Fabrication Of In Situ Elongated Beta-Sialon Grains Bonded To Tungsten Carbide Via Two-Step Spark Plasma Sintering

In order to reduce the difficulty of preparing binder-less cemented carbide and further broaden its application prospects, tungsten carbide toughened by in situ elongated beta-Sialon grains was developed via sintering ballmilled WC and alpha-Si3N4 powders using Al2O3-ZrO2 as a sintering aid and transformation additive. The twostep spark plasma sintering of the mixture at 1650 degrees C with dwelling at 1500 degrees C for 10 min was conducted under 30 MPa uniaxial pressure, and the densification behaviors, phase transformations, mechanical properties, and microstructures of the produced composites were investigated.
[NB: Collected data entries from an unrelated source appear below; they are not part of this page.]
VNi3 on InGaP2(110) | ML-r2SCAN with HSE06 band edges (remark: this method failed a lab check) | Schottky barrier Φn 0.80 eV
6H-SiC (0001) contacted by Ni3Si | ML-r2SCAN with HSE06 band edges (remark: this method failed a lab check) | Schottky barrier Φn 1.32 eV
Ta5B6 on InGaAs2(110) | ML-r2SCAN with HSE06 band edges (remark: this method failed a lab check) | Schottky barrier Φn -0.17 eV
GaAs (001) contacted by Sc5Si3 | ML-r2SCAN with HSE06 band edges (remark: this method failed a lab check) | Schottky barrier Φn 0.40 eV
Si (001) contacted by TiAl2, with Hf segregation | ML-r2SCAN with HSE06 band edges (remark: this method failed a lab check) | Schottky barrier Φn 0.28 eV
HfNi2Ga on Si(001) | ML-r2SCAN with HSE06 band edges (remark: this method failed a lab check) | Schottky barrier Φn 0.40 eV
ZnSe (001) contacted by ErAs | ML-r2SCAN with HSE06 band edges (remark: this method failed a lab check; 4f levels left out) | Schottky barrier Φn 0.88 eV
O-terminated diamond (111) contacted by Ti3Cu4 | ML-r2SCAN with HSE06 band edges (remark: this method failed a lab check) | Schottky barrier Φn 3.19 eV
H-terminated diamond (110) contacted by Hf5Ge3 | ML-r2SCAN with HSE06 band edges (remark: this method failed a lab check) | Schottky barrier Φn 4.91 eV
YIn on InAlAs2(001) | ML-r2SCAN with HSE06 band edges (remark: this method failed a lab check) | Schottky barrier Φn 0.16 eV
α-Ga2O3 (11-20) contacted by TaGe2 | ML-r2SCAN with HSE06 band edges (remark: this method failed a lab check) | Schottky barrier Φn 0.78 eV
ScAg on β-Ga2O3(001) | ML-r2SCAN with HSE06 band edges (remark: this method failed a lab check) | Schottky barrier Φn -0.09 eV
AlGaN2 (0001) contacted by RuZn3 | ML-r2SCAN with HSE06 band edges (remark: this method failed a lab check) | Schottky barrier Φn 1.87 eV
ZnO (0001) contacted by Nb3Sn | ML-r2SCAN with HSE06 band edges (remark: this method failed a lab check) | Schottky barrier Φn -0.58 eV
AlAs (001) contacted by CaAl2 | ML-r2SCAN with HSE06 band edges (remark: this method failed a lab check) | Schottky barrier Φn 0.51 eV
GaAs (110) contacted by Sc2Sb | ML-r2SCAN with HSE06 band edges (remark: this method failed a lab check) | Schottky barrier Φn 0.44 eV
BP (110) contacted by Zr2Rh | ML-r2SCAN with HSE06 band edges (remark: this method failed a lab check) | Schottky barrier Φn 1.22 eV
4H-SiC (000-1) contacted by Ti2Ga3 | ML-r2SCAN with HSE06 band edges (remark: this method failed a lab check) | Schottky barrier Φn 1.18 eV
AlN (000-1) contacted by Zr2Si | ML-r2SCAN with HSE06 band edges (remark: this method failed a lab check) | Schottky barrier Φn 1.96 eV
AlGaN2 (0001) contacted by TaIr | ML-r2SCAN with HSE06 band edges (remark: this method failed a lab check) | Schottky barrier Φn 1.75 eV
YB12 on 3C-SiC(001) | ML-r2SCAN with HSE06 band edges (remark: this method failed a lab check) | Schottky barrier Φn 0.48 eV
W5Si3 on Si(001), with segregated O | ML-r2SCAN with HSE06 band edges (remark: this method failed a lab check) | Schottky barrier Φn 0.60 eV
Pd5In3 on GaN(0001) | ML-r2SCAN with HSE06 band edges (remark: this method failed a lab check) | Schottky barrier Φn 1.06 eV
N-terminated diamond (001) contacted by MoRh3 | ML-r2SCAN with HSE06 band edges (remark: this method failed a lab check) | Schottky barrier Φn 3.25 eV
ZnSe (001) contacted by Ni2In3 | ML-r2SCAN with HSE06 band edges (remark: this method failed a lab check) | Schottky barrier Φn 1.03 eV
InGaP2 (001) contacted by ZrRu | ML-r2SCAN with HSE06 band edges (remark: this method failed a lab check) | Schottky barrier Φn 0.67 eV
GaSb (001) contacted by Ta3Sn | ML-r2SCAN with HSE06 band edges (remark: this method failed a lab check) | Schottky barrier Φn 0.47 eV
GaN (0001) contacted by NbPt2 | ML-r2SCAN with HSE06 band edges (remark: this method failed a lab check) | Schottky barrier Φn 1.03 eV
GaP (110) contacted by HfPd3 | ML-r2SCAN with HSE06 band edges (remark: this method failed a lab check) | Schottky barrier Φn 1.22 eV
V3Ir on AlN(000-1) | ML-r2SCAN with HSE06 band edges (remark: this method failed a lab check) | Schottky barrier Φn 2.38 eV
AlGaAs2 (110) contacted by RhGa | ML-r2SCAN with HSE06 band edges (remark: this method failed a lab check) | Schottky barrier Φn 0.92 eV
CaAg on AlGaN2(0001) | ML-r2SCAN with HSE06 band edges (remark: this method failed a lab check) | Schottky barrier Φn 1.45 eV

The addition of Al2O3-ZrO2 reduced the initial temperature of the densification process by approximately 100 degrees C and its final temperature by 200 degrees C (compared with the densification temperatures of pure WC and Si3N4 materials) and fully transformed alpha-Si3N4 to Sialon (Si-Al-O-N) phases. Microstructural characterization data showed that the WC matrix contained homogeneously distributed equiaxed and elongated beta-Si5AlON7 grains. The WC composites containing in situ elongated beta-Sialon grains exhibited an optimal hardness of 18.93 +/- 0.03 GPa and enhanced fracture toughness of 10.43 +/- 0.27 MPa m(1/2). The toughening mechanism of the beta-Sialon phase involved the pull-out of elongated grains and crack bridging.